Processing Neo4j Transaction Events with KSQL and Kafka Streams
The Neo4j Streams Library lets users send transaction events to a Kafka topic, and in this post we’re going to learn how to explore these events using the KSQL streaming SQL Engine.
All the infrastructure used in this post can be launched locally from Docker compose, using the following command:
git clone git@github.com:mneedham/ksql-kafka-neo4j-streams.git && cd ksql-kafka-neo4j-streams
docker-compose-up
Running this command will create four containers:
Starting zookeeper-blog ...
Starting broker-blog ...
Starting ksql-server-blog ...
Starting neo4j-blog ...
While that’s running, let’s learn how to use the Neo4j Streams Library. The library has four parts:
-
Neo4j Streams Procedure: a procedure to send a payload to a topic
-
Neo4j Streams Producer: a transaction event handler events that sends data to a Kafka topic
-
Neo4j Streams Consumer: a Neo4j application that ingest data from Kafka topics into Neo4j via templated Cypher Statements
-
Kafka-Connect Plugin: a plugin for the Confluent Platform that allows to ingest data into Neo4j, from Kafka topics, via Cypher queries.
We’re going to use the Neo4j Streams Producer to configure a source that will publish all nodes with the User
label to the users_blog
topic.

How to complete this task: According to the passage on Neo4j transaction events, to which topic will all nodes with the User label be published?

Records provided:
Relaxed structures from a DFT study of cyclo[C(CHCH3)CHCHCHCH] adsorbed on Ru(10-11)

They can include metastable forms and reference structures, such as a clean host or a free molecule. Learned potentials proposed many of the starting structures, and made any amorphous part.

A slab (C7H8Ru56), relaxed in rev-vdW-DF2 with the first 28 atoms held:
71
Lattice="9.7555 0 0 -4.8777 9.4871 0 0 0 22.5" pbc="T T F"
Ru 3.493 0 6
Ru 8.371 1.355 6
Ru 3.493 2.711 6
Ru -1.385 4.066 6
Ru 3.493 5.421 6
Ru -1.385 6.777 6
Ru 3.493 8.132 6
Ru 0.866 0 6.343
Ru 5.743 1.355 6.343
Ru 0.866 2.711 6.343
Ru 5.744 4.066 6.343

Your response: The users_blog topic.